Depending on your pho philosophy, you can go super simple or ornate with the tabletop pho garnishes. I keep things easy with regular spearmint (húng) from my garden and chiles that I’ve purchased or grown at home. Conventional limes can be bracing and take over pho flavors, so I prefer garlic vinegar for a light tang; ripe (yellow) Bearss lime and Meyer lemon are good, too. During the warmer months, I’ll add Thai basil (hung quế) because it’s at its peak; ditto for a type of spicy mint (hung cay) sold at Viet markets. When I’m in the mood for bean sprouts, I’ll buy superfresh ones and blanch them to mellow their flavor and texture.
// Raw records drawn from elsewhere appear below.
Relaxed structures from a DFT study of a free-standing 1.21 nm thick (110) film of Rh (Fm-3m); 9 atomic layers, with 9.8 Cl atoms/nm² adsorbed in an ordered layer on the top face

They can include metastable forms, forms that only their symmetry keeps from distorting, and reference structures, such as a clean host or a free molecule. Many lattices were held, and may come from another functional.

A film (1 Cl and 9 Rh atoms), relaxed in PBEsol:
10
Lattice="2.6902 0 0 0 3.8045 0 0 0 25.8" pbc="T T F"
Rh 0.07 0.006 7.68
Rh 1.416 1.908 8.865
Rh 0.074 0.006 10.221
Rh 1.421 1.908 11.576
Rh 0.077 0.006 12.855
Rh 1.424 1.908 14.201
Rh 0.079 0.006 15.573
Rh 1.424 1.908 16.882
Rh 0.079 0.005 18.153
Cl 0.079 3.801 20.366

A film (1 Cl and 9 Rh atoms), relaxed in PBEsol:
10
Lattice="2.6902 0 0 0 3.8045 0 0 0 25.8" pbc="T T F"
Rh 0.009 3.748 7.731
Rh 1.354 1.846 8.924
Rh 0.009 3.748 10.279
Rh 1.354 1.846 11.632
Rh 0.009 3.748 12.91
Rh 1.354 1.846 14.249
Rh 0.009 3.748 15.587
Rh 1.354 1.846 16.884
Rh 0.009 3.748 18.234
Cl 0.009 1.846 19.677

A film (1 Cl and 9 Rh atoms), relaxed in r2SCAN:
10
Lattice="2.6902 0 0 0 3.8045 0 0 0 25.8" pbc="T T F"
Rh 0.009 3.748 7.663
Rh 1.354 1.846 8.868
Rh 0.009 3.748 10.234
Rh 1.354 1.846 11.606
Rh 0.009 3.748 12.899
Rh 1.354 1.846 14.248
Rh 0.009 3.748 15.602
Rh 1.354 1.846 16.917
Rh 0.009 3.748 18.284
Cl 0.009 1.846 19.785

A film (1 Cl and 9 Rh atoms, net moment 1.1 μB), relaxed in r2SCAN:
10
Lattice="2.6902 0 0 0 3.8045 0 0 0 25.8" pbc="T T F"
Rh 0.009 3.748 7.66
Rh 1.354 1.846 8.858
Rh 0.009 3.748 10.245
Rh 1.354 1.846 11.606
Rh 0.009 3.748 12.899
Rh 1.354 1.846 14.252
Rh 0.009 3.748 15.601
Rh 1.354 1.846 16.917
Rh 0.009 3.748 18.283
Cl 0.009 1.846 19.785

A film (1 Cl and 9 Rh atoms), relaxed in PBEsol:
10
Lattice="2.6902 0 0 0 3.8045 0 0 0 25.8" pbc="T T F"
Rh 0.009 0.099 7.656
Rh 1.354 2.001 8.844
Rh 0.009 0.099 10.205
Rh 1.354 2.001 11.55
Rh 0.009 0.099 12.843
Rh 1.354 2.001 14.17
Rh 0.009 0.099 15.531
Rh 1.354 2.001 16.823
Rh 0.009 0.099 18.146
Cl 1.354 0.099 20.049

A film (1 Cl and 9 Rh atoms), relaxed in r2SCAN:
10
Lattice="2.6902 0 0 0 3.8045 0 0 0 25.8" pbc="T T F"
Rh 0.009 0.099 7.588
Rh 1.354 2.001 8.794
Rh 0.009 0.099 10.16
Rh 1.354 2.001 11.533
Rh 0.009 0.099 12.835
Rh 1.354 2.001 14.172
Rh 0.009 0.099 15.554
Rh 1.354 2.001 16.857
Rh 0.009 0.099 18.2
Cl 1.354 0.099 20.125

A film (1 Cl and 9 Rh atoms, net moment 0.9 μB), relaxed in r2SCAN:
10
Lattice="2.6902 0 0 0 3.8045 0 0 0 25.8" pbc="T T F"
Rh 0.009 0.099 7.585
Rh 1.354 2.001 8.787
Rh 0.009 0.099 10.17
Rh 1.354 2.001 11.534
Rh 0.009 0.099 12.834
Rh 1.354 2.001 14.174
Rh 0.009 0.099 15.554
Rh 1.354 2.001 16.856
Rh 0.009 0.099 18.2
Cl 1.354 0.099 20.125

If you’re hardcore, add culantro (ngò gai) leaves, a hot-weather herb with a strong, slightly sweet cilantro flavor; it’s usually sold at Vietnamese, Latin, and Caribbean markets. In Saigon at the storied Pho Hoa on Pasteur Street, delicate sprigs of rice paddy herb (ngò om) are also included in the platter of garnishes set at each table. Sold at Vietnamese markets and traditionally used for southern Viet seafood soups, rice paddy herb adds a citrusy, cumin-like note to pho. Add or subtract as you like from this guideline. When needed, scale up for recipes in this book.

Hot Chile Tips

Fresh hot chiles don't always deliver their spicy punch because of factors like weather. When it’s cold outside, they have less oomph, so add extra to your pho bowls and dishes. Be careful during the summer months when their heat is on. Most of a chile’s heat is contained in the capsaicin glands (membranes) attached to the seeds. Enjoy slices close to the stem if you’re a heat seeker.

During prep, use the cut stem end to scoot chile pieces onto a knife blade and push them into wherever they’re needed. Wash hands with coarse salt, if you touch a chile’s cut surfaces.